Audio Transcription Service with Whisper.cpp local-first, chunked recording support.

Quick Start

1. Interactive Setup

# Clone the repo
git clone https://git.fuksa.de/Tasch/whisper-transcribe.git
cd whisper-transcribe

# Run setup (downloads whisper.cpp + model + configures everything)
bash scripts/setup.sh

2. Start Server

uv run uvicorn src.main:app --reload

3. Or use Docker

docker compose up --build

CLI Tool

# Interactive setup
python scripts/cli.py setup

# Download a model
python scripts/cli.py download base

# Start server
python scripts/cli.py serve --port 8000

Web UI

A simple recording UI is available at ui/index.html.

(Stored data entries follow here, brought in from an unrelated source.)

compound; system; method; remark; result
amorphous InGaZnO4 surface with an OH density of 6.9 nm⁻²; "reaction MoO2Cl2 → MoO2Cl* + Cl* at a full inhibitor layer of aniline (bound by aniline + OH* → C6H6N* + H2O; 4.3 per nm²), less one molecule per cell,, 1.16 nm² cell, gas at 10 Pa"; transition-state theory on HSE06-D3(BJ)//r²SCAN+rVV10; "not checked against measurements; one patch of a glass that a learned potential made; the product can fall back, so it assumes a further step that takes 1 s; the slab has a lower form; with estimated vibrations"; "log10 of the net rate per site in s⁻¹, ignoring competing reactions (250 °C) -6.0; log10 of the net rate per site in s⁻¹, ignoring competing reactions (400 °C) -7.6; log10 of the net rate per site in s⁻¹, ignoring competing reactions (550 °C) -8.5"
clean Cu(111); "reaction C6H6N* + NH3 → aniline + NH2* at a full inhibitor layer of aniline (bound by aniline → C6H6N* + ½ H2; 5.4 per nm²), 1.48 nm² cell, gas at 10 Pa"; transition-state theory on rev-vdW-DF2//r²SCAN+rVV10; "r2SCAN+rVV10 missed its lab check on layers' densities and losses; the loss may only thin the layer; the reference surface relaxed to a lower form"; "log10 of the net rate per site in s⁻¹, ignoring competing reactions (150 °C) -6.3; log10 of the net rate per site in s⁻¹, ignoring competing reactions (250 °C) -4.8; log10 of the net rate per site in s⁻¹, ignoring competing reactions (350 °C) -3.7; log10 of the net rate per site in s⁻¹, ignoring competing reactions (450 °C) -3.0"
clean Mo(110); reaction MoOCl4 → MoCl4* + O*, 1.12 nm² cell, gas at 10 Pa; transition-state theory on r²SCAN+rVV10; "this method missed its lab check on sticking probabilities; a higher saddle may lie on the way; a lower, reacted state exists; a structure isn't fully relaxed; an unconfirmed saddle; with estimated vibrations"; "log10 of the net rate per site in s⁻¹, ignoring competing reactions (150 °C) 4.2; log10 of the net rate per site in s⁻¹, ignoring competing reactions (250 °C) 4.2; log10 of the net rate per site in s⁻¹, ignoring competing reactions (350 °C) 4.1; log10 of the net rate per site in s⁻¹, ignoring competing reactions (450 °C) 4.1"
clean W(110); "reaction [C2H3O2]* + Ru(tmm)(CO)3 → [C2H3O2]Ru(tmm)(CO)2* + CO (Ru(tmm)(CO)3 = tricarbonyl(trimethylenemethane)ruthenium) at a full inhibitor layer of acetic acid (bound by AcOH → C2H3O2* + ½ H2; 7.4 per nm²), 1.48 nm² cell, gas at 10 Pa"; transition-state theory on r²SCAN+rVV10; "not checked against measurements; an unconfirmed saddle; with estimated vibrations"; "log10 of the net rate per site in s⁻¹, ignoring competing reactions (150 °C) -18.0; log10 of the net rate per site in s⁻¹, ignoring competing reactions (250 °C) -15.2; log10 of the net rate per site in s⁻¹, ignoring competing reactions (350 °C) -13.3"
methylated amorphous SiO2 as a model for SiOCH, with 2.8 Si–CH3 nm⁻² and 1.4 OH nm⁻²; "reaction toluidine → C7H8N* + H* (by N-H scission, opening one of the surface's Si-O bonds; toluidine = p-toluidine), 1.45 nm² cell, gas at 10 Pa"; transition-state theory on rev-vdW-DF2//r²SCAN+rVV10; "this method missed its lab check on sticking probabilities; one patch of a glass that a learned potential made; the product can fall back, so it assumes a further step that takes 1 s; the slab may have a lower form; with estimated vibrations"; "log10 of the net rate per site in s⁻¹, ignoring competing reactions (150 °C) -21.6; log10 of the net rate per site in s⁻¹, ignoring competing reactions (250 °C) -20.4; log10 of the net rate per site in s⁻¹, ignoring competing reactions (350 °C) -19.6; log10 of the net rate per site in s⁻¹, ignoring competing reactions (450 °C) -19.0"
clean (100) surface of TiN; "reaction [C4H7O]* + Mo(NtBu)2(NMe2)2 → NMe2* + [C4H7O]Mo(NtBu)2(NMe2)* (Mo(NtBu)2(NMe2)2 = bis(tert-butylimido)bis(dimethylamido)molybdenum) at a full inhibitor layer of butanal (bound by butanal → C4H7O* + ½ H2; 5.6 per nm²), 1.78 nm² cell, gas at 10 Pa"; transition-state theory on r²SCAN+rVV10; "not checked against measurements; from a constrained structure, not a true saddle; its electronic state is in doubt; the final products' energy is unknown; with estimated vibrations"; "log10 of the net rate per site in s⁻¹, ignoring competing reactions (150 °C) -67.5; log10 of the net rate per site in s⁻¹, ignoring competing reactions (250 °C) -56.0; log10 of the net rate per site in s⁻¹, ignoring competing reactions (350 °C) -48.2"
non-crystalline RuO2 skin on Ru(0001) carrying 3.8 OH groups per nm² (native oxide of ruthenium, modelled); reaction O-H* + MoOCl4 → O-MoOCl3* + HCl, 1.57 nm² cell, gas at 10 Pa; transition-state theory on r²SCAN+rVV10; "this method missed its lab check on sticking probabilities; includes a rearrangement of the surface; its electronic state is in doubt; one patch of a glass that a learned potential made; other bonds change too; with estimated vibrations"; "log10 of the net rate per site in s⁻¹, ignoring competing reactions (150 °C) 2.9; log10 of the net rate per site in s⁻¹, ignoring competing reactions (250 °C) 4.1; log10 of the net rate per site in s⁻¹, ignoring competing reactions (350 °C) 4.1; log10 of the net rate per site in s⁻¹, ignoring competing reactions (450 °C) 4.1"
clean Co(0001); "reaction Hacac → acac* + H* (by O-H scission; Hacac = acetylacetone (enol)), 0.84 nm² cell, gas at 10 Pa"; transition-state theory on rev-vdW-DF2//r²SCAN+rVV10; "this method missed its lab check on sticking probabilities; assumes that the H is carried off; with estimated vibrations"; "log10 of the net rate per site in s⁻¹, ignoring competing reactions (150 °C) 4.0; log10 of the net rate per site in s⁻¹, ignoring competing reactions (250 °C) 3.1; log10 of the net rate per site in s⁻¹, ignoring competing reactions (350 °C) 2.4; log10 of the net rate per site in s⁻¹, ignoring competing reactions (450 °C) 1.9"
amorphous Si3N4, surface groups: 4.3 NH2/nm² + 4.3 NH/nm²; "reaction [C5H7O2]* + Mo(NMe2)4 → NMe2* + [C5H7O2]Mo(NMe2)3 (Mo(NMe2)4 = tetrakis(dimethylamido)molybdenum) at a full inhibitor layer of acetylacetone (enol) (bound by Hacac + NH2* → C5H7O2* + NH3; 3.4 per nm²), 1.16 nm² cell, gas at 10 Pa"; transition-state theory on r²SCAN+rVV10; "not checked against measurements; from a constrained structure, not a true saddle; its edge-sharing tetrahedra may be unusually reactive; one patch of a glass that a learned potential made; the final products' energy is unknown; the slab has a lower form; with estimated vibrations"; "log10 of the net rate per site in s⁻¹, ignoring competing reactions (150 °C) -56.7; log10 of the net rate per site in s⁻¹, ignoring competing reactions (250 °C) -46.4; log10 of the net rate per site in s⁻¹, ignoring competing reactions (350 °C) -39.4"
clean Ru(0001); "reaction Ru(EtCp)2 → C14H17Ru* + H* (by C-H scission; Ru(EtCp)2 = bis(ethylcyclopentadienyl)ruthenium) at a full inhibitor layer of thiophene (bound by thiophene → C4H4S*; 2.5 per nm²), less one molecule per cell,, 1.57 nm² cell, gas at 10 Pa"; transition-state theory on optB88-vdW//r²SCAN+rVV10; "not checked against measurements; an unconfirmed saddle; assumes that the H is carried off; with estimated vibrations"; "log10 of the net rate per site in s⁻¹, ignoring competing reactions (150 °C) 4.1; log10 of the net rate per site in s⁻¹, ignoring competing reactions (250 °C) 3.6; log10 of the net rate per site in s⁻¹, ignoring competing reactions (350 °C) 2.9"
amorphous Al2O3 surface with an OH density of 7.2 nm⁻²; reaction SiMe(NMe2)3 → SiMe(NMe2)2* + NMe2* (SiMe(NMe2)3 = tris(dimethylamino)(methyl)silane), 1.11 nm² cell, gas at 10 Pa; transition-state theory on r²SCAN+rVV10; "this method missed its lab check on sticking probabilities; a lower path may exist; one patch of a glass that a learned potential made; other bonds change too; the slab has a lower form; with estimated vibrations"; "log10 of the net rate per site in s⁻¹, ignoring competing reactions (150 °C) -13.3; log10 of the net rate per site in s⁻¹, ignoring competing reactions (250 °C) -11.8; log10 of the net rate per site in s⁻¹, ignoring competing reactions (350 °C) -10.8; log10 of the net rate per site in s⁻¹, ignoring competing reactions (450 °C) -10.3"
amorphous HfO2 surface with an OH density of 6.7 nm⁻²; "reaction O-H* + Ru(EtCp)2 → O-Ru(EtCp)* + EtCpH (Ru(EtCp)2 = bis(ethylcyclopentadienyl)ruthenium) at a full inhibitor layer of butylphosphonic acid (bound by BuPO3H2 + OH* → PC4H10O3* + H2O; 3.3 per nm²), less one molecule per cell,, 1.19 nm² cell, gas at 10 Pa"; transition-state theory on HSE06-D3(BJ)//r²SCAN+rVV10; "not checked against measurements; an unconfirmed saddle; one patch of a glass that a learned potential made; with estimated vibrations"; "log10 of the net rate per site in s⁻¹, ignoring competing reactions (150 °C) -15.3; log10 of the net rate per site in s⁻¹, ignoring competing reactions (250 °C) -11.1; log10 of the net rate per site in s⁻¹, ignoring competing reactions (350 °C) -9.6"
m-ZrO2(-111) hydroxylated with 4.5 bridging OH nm⁻²; reaction O-H* + Hf(MeCp)2Me(OMe) → O-Hf(MeCp)2(OMe)* + CH4 (Hf(MeCp)2Me(OMe) = methoxo(methyl)bis(methylcyclopentadienyl)hafnium), 1.33 nm² cell, gas at 10 Pa; transition-state theory on r²SCAN+rVV10; "this method missed its lab check on sticking probabilities; includes a rearrangement of the surface; other bonds change too; with estimated vibrations"; "log10 of the net rate per site in s⁻¹, ignoring competing reactions (150 °C) 4.1; log10 of the net rate per site in s⁻¹, ignoring competing reactions (250 °C) 4.0; log10 of the net rate per site in s⁻¹, ignoring competing reactions (350 °C) 3.2; log10 of the net rate per site in s⁻¹, ignoring competing reactions (450 °C) 2.3"
clean Pt(111); "reaction [C2H3O2]* + MoCl5 → Cl* + [C2H3O2]MoCl4* at a full inhibitor layer of acetic acid (bound by AcOH → C2H3O2* + ½ H2; 7.2 per nm²), 1.67 nm² cell, gas at 10 Pa"; transition-state theory on optB88-vdW//r²SCAN+rVV10; "not checked against measurements; a product has no bond to the surface, and might desorb; an unconfirmed saddle; each molecule is taken to wait as the bound ion; the adsorbed precursor is ionized, so this holds only at about one per cell; with estimated vibrations"; "log10 of the net rate per site in s⁻¹, ignoring competing reactions (250 °C) -14.9; log10 of the net rate per site in s⁻¹, ignoring competing reactions (400 °C) -11.8; log10 of the net rate per site in s⁻¹, ignoring competing reactions (550 °C) -9.8"
native oxide of tungsten, modeled as amorphous WO3 with 4.1 OH per nm²; "reaction [C4H12NSi]H* + Hf(NMe2)4 → [C4H12NSi]Hf(NMe2)3* + HNMe2 (Hf(NMe2)4 = tetrakis(dimethylamido)hafnium) at a full inhibitor layer of bis(dimethylamino)dimethylsilane (bound by SiMe2(NMe2)2 + 2 H* → SiC4H13N* + C2H7N; 2.0 per nm²), less one molecule per cell,, 1.46 nm² cell, gas at 10 Pa"; transition-state theory on r²SCAN+rVV10; "not checked against measurements; one patch of a glass that a learned potential made; with estimated vibrations"; "log10 of the net rate per site in s⁻¹, ignoring competing reactions (150 °C) -3.3; log10 of the net rate per site in s⁻¹, ignoring competing reactions (250 °C) -3.4; log10 of the net rate per site in s⁻¹, ignoring competing reactions (350 °C) -3.5"
amorphous TiO2 surface with an OH density of 4.1 nm⁻²; "reaction O-H* + HfCl4 → O-HfCl3* + HCl at a full inhibitor layer of bis(dimethylamino)dimethylsilane (bound by SiMe2(NMe2)2 + H* → SiC4H12N* + C2H7N; 2.0 per nm²), 1.46 nm² cell, gas at 10 Pa"; transition-state theory on HSE06-D3(BJ)//r²SCAN+rVV10; "not checked against measurements; from a constrained structure, not a true saddle; one patch of a glass that a learned potential made; the products lie above the transition state; the separated products may be too high; with estimated vibrations"; "log10 of the net rate per site in s⁻¹, ignoring competing reactions (150 °C) 3.3; log10 of the net rate per site in s⁻¹, ignoring competing reactions (250 °C) 4.1; log10 of the net rate per site in s⁻¹, ignoring competing reactions (350 °C) 4.0"
amorphous Ta2O5 surface with an OH density of 4.7 nm⁻²; "reaction HfCp(OMe)3 → HfC8H14O3(H)* (in which the surface's O-H bond parts, with what it took from the surface in brackets; HfCp(OMe)3 = (cyclopentadienyl)trimethoxohafnium), 1.27 nm² cell, gas at 10 Pa"; transition-state theory on optB88-vdW//r²SCAN+rVV10; "r2SCAN+rVV10 missed its lab check on sticking probabilities; from a constrained structure, not a true saddle; includes a rearrangement of the surface; one patch of a glass that a learned potential made; the product can fall back, so it assumes a further step that takes 1 s; the slab has a lower form; with estimated vibrations"; "log10 of the net rate per site in s⁻¹, ignoring competing reactions (150 °C) 3.7; log10 of the net rate per site in s⁻¹, ignoring competing reactions (250 °C) 2.5; log10 of the net rate per site in s⁻¹, ignoring competing reactions (350 °C) -1.0; log10 of the net rate per site in s⁻¹, ignoring competing reactions (450 °C) -3.5"
amorphous Si2N2O surface model with NH2, OH and NH groups at respective areal densities of 1.7, 3.4 and 3.4 nm⁻²; reaction N-H* + BCl3 → N-BCl2* + HCl, 1.18 nm² cell, gas at 10 Pa; transition-state theory on HSE06-D3(BJ)//r²SCAN+rVV10; "r2SCAN+rVV10 missed its lab check on sticking probabilities; includes a surface proton's move; its edge-sharing tetrahedra may be unusually reactive; one patch of a glass that a learned potential made; the adsorbed by-product has given its proton to another atom; the slab has a lower form; with estimated vibrations"; "log10 of the net rate per site in s⁻¹, ignoring competing reactions (150 °C) 4.1; log10 of the net rate per site in s⁻¹, ignoring competing reactions (250 °C) 4.3; log10 of the net rate per site in s⁻¹, ignoring competing reactions (350 °C) 4.3; log10 of the net rate per site in s⁻¹, ignoring competing reactions (450 °C) 4.2"
amorphous MoO3 with 4.1 OH per nm² (a model of molybdenum's native oxide); "reaction O-[C6H11]* + MoO2Cl2 → O-MoO2Cl* + [C6H11]Cl at a full inhibitor layer of 3-hexyne (bound by hexyne + H* → C6H11*; 2.7 per nm²), less one molecule per cell,, 1.46 nm² cell, gas at 10 Pa"; transition-state theory on rev-vdW-DF2//r²SCAN+rVV10; "not checked against measurements; an unconfirmed saddle; one patch of a glass that a learned potential made; with estimated vibrations"; "log10 of the net rate per site in s⁻¹, ignoring competing reactions (250 °C) -15.8; log10 of the net rate per site in s⁻¹, ignoring competing reactions (400 °C) -12.5; log10 of the net rate per site in s⁻¹, ignoring competing reactions (550 °C) -10.4"
Si0.5Ge0.5(100)(2×1) at 1 ML Cl coverage (one Cl on each dimer atom); reaction Cl* + B2H6 → H* + B2H5Cl, 1.22 nm² cell, gas at 10 Pa; transition-state theory on rev-vdW-DF2//r²SCAN+rVV10; "this method missed its lab check on sticking probabilities; a lower path may exist; one random arrangement of the alloy"; "log10 of the net rate per site in s⁻¹, ignoring competing reactions (150 °C) -16.1; log10 of the net rate per site in s⁻¹, ignoring competing reactions (250 °C) -12.8; log10 of the net rate per site in s⁻¹, ignoring competing reactions (350 °C) -10.5; log10 of the net rate per site in s⁻¹, ignoring competing reactions (450 °C) -8.8"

# Serve the UI (or open directly in browser)
# Just open ui/index.html in your browser

Features:

  • One-click recording
  • Visual timer
  • Sends chunks automatically to server
  • Shows transcription when done

API Endpoints

Method Endpoint Description
GET /api/v1/health Health check
POST /api/v1/record/start Start recording session
POST /api/v1/record/chunk/{session_id} Add audio chunk
POST /api/v1/record/stop/{session_id} Stop + transcribe
POST /api/v1/transcribe Direct file upload

Configuration

Edit settings.yaml:

whisper:
  model: base              # tiny, base, small, medium, large
  language: null           # auto-detect, or: "de", "en", etc.
  model_path: models/ggml-base.bin

recording:
  chunk_duration_sec: 30   # Chunk size for recording sessions

routing:
  to_tasch:
    enabled: true          # Send transcripts to Tasch
  to_repo:
    enabled: false
    repo_url: "https://git.fuksa.de/..."

Development

# Install dependencies
uv sync

# Run tests
uv run pytest -m "not integration"

# Lint
uv run ruff check src/ tests/

Architecture

src/
├── audio/           # Recording sessions, file handling
├── transcription/   # Whisper.cpp wrapper
├── routing/         # Output dispatcher
├── api/             # FastAPI routes
└── main.py          # App entry point